An 18-story, mixed-use building with 274 residential units is set to replace the Walgreens building in Downtown Berkeley after the City Council approved the project in a Zoning Adjustments Board appeal hearing at Thursday’s special meeting.
The project, dubbed the Shattuck Terrace Green Apartments, passed muster despite resident objections to its height, which will obstruct a view of the San Francisco Bay from the UC Berkeley campus. Priced entirely at market rate, it will be situated adjacent to the Downtown Berkeley BART station, in line with efforts to increase dense, transit-oriented development.
Soon to be one of the largest buildings in one of Berkeley’s densest corridors, Shattuck Terrace drew heated debate leading up to Thursday’s meeting. Some students demanded the city increase its housing stock in light of a crippling housing crisis, while other community members argued that the building would interfere with a historic view line of the bay from the base of the Campanile.
“It should have never been controversial if not for its location in this view line,” said City Councilmember Rigel Robinson. “The fact that so many of the people who enjoy this view every day — dozens and dozens of students — came to City Council to say and ask that we prioritize this housing … speaks volumes about students’ priorities today.”

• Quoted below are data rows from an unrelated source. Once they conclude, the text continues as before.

* LaOS (110) in Cmce, terminated by La over S, from the bulk band edges: HSE06 electron affinity 1.18 eV
* RbBF$_4$ (001) in Pnma, terminated by F over F and Rb, from the bulk band edges: r2SCAN electron affinity 0.37 eV
* pseudobrookite MgTi$_2$O$_5$ (001), terminated by O over TiO, from the bulk band edges: r2SCAN electron affinity 4.10 eV
* Cs2Au2SnS4 in Fddd, (010) surface, ending in 2 S over Cs2Au2Sn, from the bulk band edges: r2SCAN+rVV10 electron affinity 3.35 eV
* scheelite-type BaWO$_4$ (001) in I4$_1$/a, terminated by 2 O over BaW, from the bulk band edges: r2SCAN electron affinity 2.10 eV
* Ba$_2$LuSbO$_6$ (100) in Fm$\bar{3}$m, terminated by O over 2 Ba, from the bulk band edges: r2SCAN electron affinity -0.14 eV
* AgCd$_2$AlSe$_4$ (001) in I$\bar{4}$2m, terminated by a half-occupied layer of Cd over 2 Se, from the bulk band edges: r2SCAN+rVV10 electron affinity 4.40 eV
* Ba$_4$MgSi$_2$N$_6$ (011) in Fddd, terminated by Ba over Ba and N, from the bulk band edges: r2SCAN electron affinity -0.07 eV
* La3CoGaS7 in P63, (10-10) surface, ending in S over S and La, from the bulk band edges: r2SCAN electron affinity 4.64 eV
* TlH$_2$PO$_4$ (001) in P2$_1$/c, terminated by O over H, O and Tl, from the bulk band edges: HSE06 electron affinity 2.48 eV
* BaZrV$_2$O$_8$ (10$\bar{1}$2) in P$\bar{3}$m1, terminated by O over O, from the bulk band edges: r2SCAN electron affinity 4.20 eV
* Sn$_5$O$_6$ (100) in P2$_1$/c, terminated by Sn over O and O, from the bulk band edges: r2SCAN+rVV10 electron affinity 3.26 eV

First-principles data

1. MgHgCd2Te4 (I-4): LDA bulk modulus K 46 GPa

## Fe7Ga12 (P-1)
DFT-r2SCAN results
DOS at E_F: 0.41 per eV per atom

First-principles data

When the In2AsP (1 1 2) surface in P-4m2 (In2AsP termination above In2AsP, from the bulk band edges) is calculated with DFT-HSE06, the electron affinity is 4.48 eV.

We ran DFT-HSE06 on the point defect N_O in BaTe4O9 in C2/c (crystallographic site 8f, atomic coordinates (0.01, 0.5, 0.06)) (remark: further charges may be stable) and found that its trap level Et − Ev (+3/-1) is 1.26 eV and its trap depth Ec − Et (+3/-1) is 3.04 eV.

We ran DFT-HSE06 on the point defect F_Se in Nb2Pd3Se8 in Pbam (4h position, fractional coordinates 0.07, 0.38, 0.5) and found that its trap level Et − Ev (+1/0) is 0.69 eV and its donor ionization energy (+1/0) is 0.31 eV.

When CrSe3 in P21/c is calculated with r²SCAN+rVV10, the exfoliation energy is 20.5 meV Å⁻², the E_exfol/atom is 70 meV per atom, the ionization potential (IP) of the isolated layer is 5.95 eV and the electron affinity EEA of the free-standing monolayer is 4.87 eV.

We ran DFT-r2SCAN on the (100) surface of SrNiIn4 in Cmcm (ending in SrNiIn4 over SrNiIn4) and found that its outward shift δz of outer Sr atoms with respect to mid-slab is 0.13 Å and its outward shift δz of outer Ni atoms with respect to mid-slab is -0.20 Å.

We ran r²SCAN with HSE06 band edges on Pm on Y's site in YOF in Pnma (in the growth that favours it most) (remark: further charges may be stable) and found that its formation energy at the VBM for charge state 0 is 0.14 eV, its formation energy at the VBM for charge state -1 is 6.28 eV, its formation energy at the VBM for charge state -2 is 12.55 eV, its formation energy at the VBM for charge state -3 is 18.77 eV and its formation energy at the VBM for charge state -4 is 25.15 eV.

We ran DFT-r2SCAN on the Mg14CdZnO16 (1 0 0) surface in Pmmm (Mg6CdZnO8 termination above Mg8O8, from the bulk band edges) and found that its electron affinity is 0.79 eV.

When the point defect O_i in high-temperature monoclinic BiPO4 (growth conditions giving the lowest defect formation energy) is calculated with r²SCAN with HSE06 band edges (remark: further charges may be stable), the defect formation enthalpy with the Fermi energy at midgap is 2.53 eV.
CuZn₂IrO₆ (P2₁/c, No. 14) by DFT-r2SCAN => distance between the nearest copper and oxygen atoms 1.81 angstrom, distance between the nearest iridium and oxygen atoms 1.91 angstrom, distance between the nearest zinc and oxygen atoms 1.99 angstrom
BaCaSi (P4/nmm) by DFT-r2SCAN => average Bader charge of Ba 1.16 e, average Bader charge of Ca 1.29 e, average Bader charge of Si -2.44 e
MgIr₅Al₄ (P4/mmm, No. 123) by DFT-r2SCAN => N(E_F) including spin-orbit coupling 0.12 per eV per atom, SOC-corrected cohesive energy 5.73 eV/atom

Before the hearing, residents who contested the board’s approval unsuccessfully tried to halt the project by registering the view line as a historic site. Shirley Dean, a former Berkeley mayor who served on the council from 1975 to 1994, filed the appeal to the City Council as a last effort to preserve the view. Dean tried to convince council members to reduce the project’s height without compromising the housing it would add.
“I’m really concerned about where we’re headed right now,” Dean said. “The state and the city of Berkeley use that view as a symbol, and when you sell that symbol down the river and put it in the hands of a few people, you really have to question why.”

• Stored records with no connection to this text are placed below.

[GGA-PBE] LaRu2Al2B in P4/mmm, Cu substituting for Ru, 1 in 8: density of states within about 0.4 eV of the Fermi level = 0.477 states/eV per atom
[GGA-PBE] NbSiC2 in P3m1, Ga-for-Si substitution (site 2 of 4), 8.33% Ga-doped (remark: doubtful: the average over energy may be far from the value at the Fermi level itself, and can even change the other way): density of states within about 0.4 eV of the Fermi level = 0.211 states/eV per atom
[GGA-PBE] HfTi2N3 (hafnium titanium nitride) in P-3m1, neutral vacancy on the N sublattice (next to 6 Ti), 24-atom simulation cell: density of states within about 0.4 eV of the Fermi level = 0.422 states/eV per atom
[LDA] Pd3PAs in Pmm2: density of states within about 0.4 eV of the Fermi level = 0.651 states/eV per atom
Computed values

- hydrogen interstitial close to the amorphous HfO$_2$/amorphous InGaZn$_4$O$_7$ interface, depth of 3.9 Å in amorphous InGaZn$_4$O$_7$ from interface 2, 1 O neighbor(s) in charge state +1, 2 Zn neighbor(s) in charge state -1: DFT-HSE06 (remark: one site in one model; shallow levels aren't counted) stable charge across the gap of amorphous InGaZn4O7 1 e
- near-interface oxygen vacancy in a-Al$_2$O$_3$/a-InGaZn$_4$O$_7$, z = 5.2 Å into a-Al$_2$O$_3$ (z = 0 at interface 1), bonding neighbors: 3 Al: DFT-HSE06 (remark: one site in one model; shallow levels aren't counted; a nearby site is lower; a lower state of another sort isn't counted; includes a wider rearrangement of the stack; a lower structure may be missing) stable charge across the gap of amorphous InGaZn4O7 2 e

First-principles data

[TASK] MgWRh2 intermetallic in P4/mmm, biaxial ε∥ = +3%, (100) plane: density of states within about 0.2 eV of the Fermi level = 0.601 states/eV per atom
[revTPSS] NiO6SeSr in P312, at a pressure of 2 GPa: volume = 12.3 Å³/atom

First-principles data

MoSeTe (P63mc) (+1% biaxial strain in the (0001) plane) was studied in PET-OMat-S+D3(BJ) (machine-learned potential), where its atomic volume equals 22 Å³/atom.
Computed values

gaseous (CH2SiH3)2, name: 1,4-disilabutane by ωB97X-D3(BJ) => Hirshfeld charge on each SiH3 group 0.06 e, Hirshfeld charge on each CH2 group -0.06 e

Dean also expressed concerns that the project’s lack of below-market-rate units would accelerate gentrification in the Downtown Berkeley area. While the project’s advocates point to the $10.1 million in developer fees added to city’s Housing Trust Fund — which goes toward low-income housing — to Dean, the benefits of the project simply do not outweigh the costs.
The $10.1 million toward the Housing Trust Fund is only “kicking the proverbial can down the road to fund affordable units somewhere else three to 10 years from now,” according to Berkeley resident and UC Berkeley alumna Moni Law. In a letter drafted to City Council after the unsuccessful appeal, Law argued that students in particular would struggle to pay current market-rate rents on Shattuck Avenue.
At the meeting, multiple ASUC senators voiced support for the project, bringing with them a letter of support signed by all 20 senators. Several UC Berkeley students also shared how they had been impacted by the dire housing shortage in the city.
While opponents of the project contended that a vast majority of students would not be able to afford the asking rents at Shattuck Terrace, ASUC President Alexander Wilfert framed the housing shortage as a problem of supply and demand. According to Wilfert, Shattuck Terrace would alleviate some pressure that UC Berkeley students face in competing for rental units by simply creating more housing. Students turned out, he said, to advocate for a message larger than this single project.
“I think we all value the view, but at the same time, I think a thing that students value more is that other students aren’t going homeless and that they have a roof over their head to go back to every night,” Wilfert said. “If that means losing a view that they look at every day for maybe five seconds, that takes precedent.”
A previous version of this article misspelled Berkeley.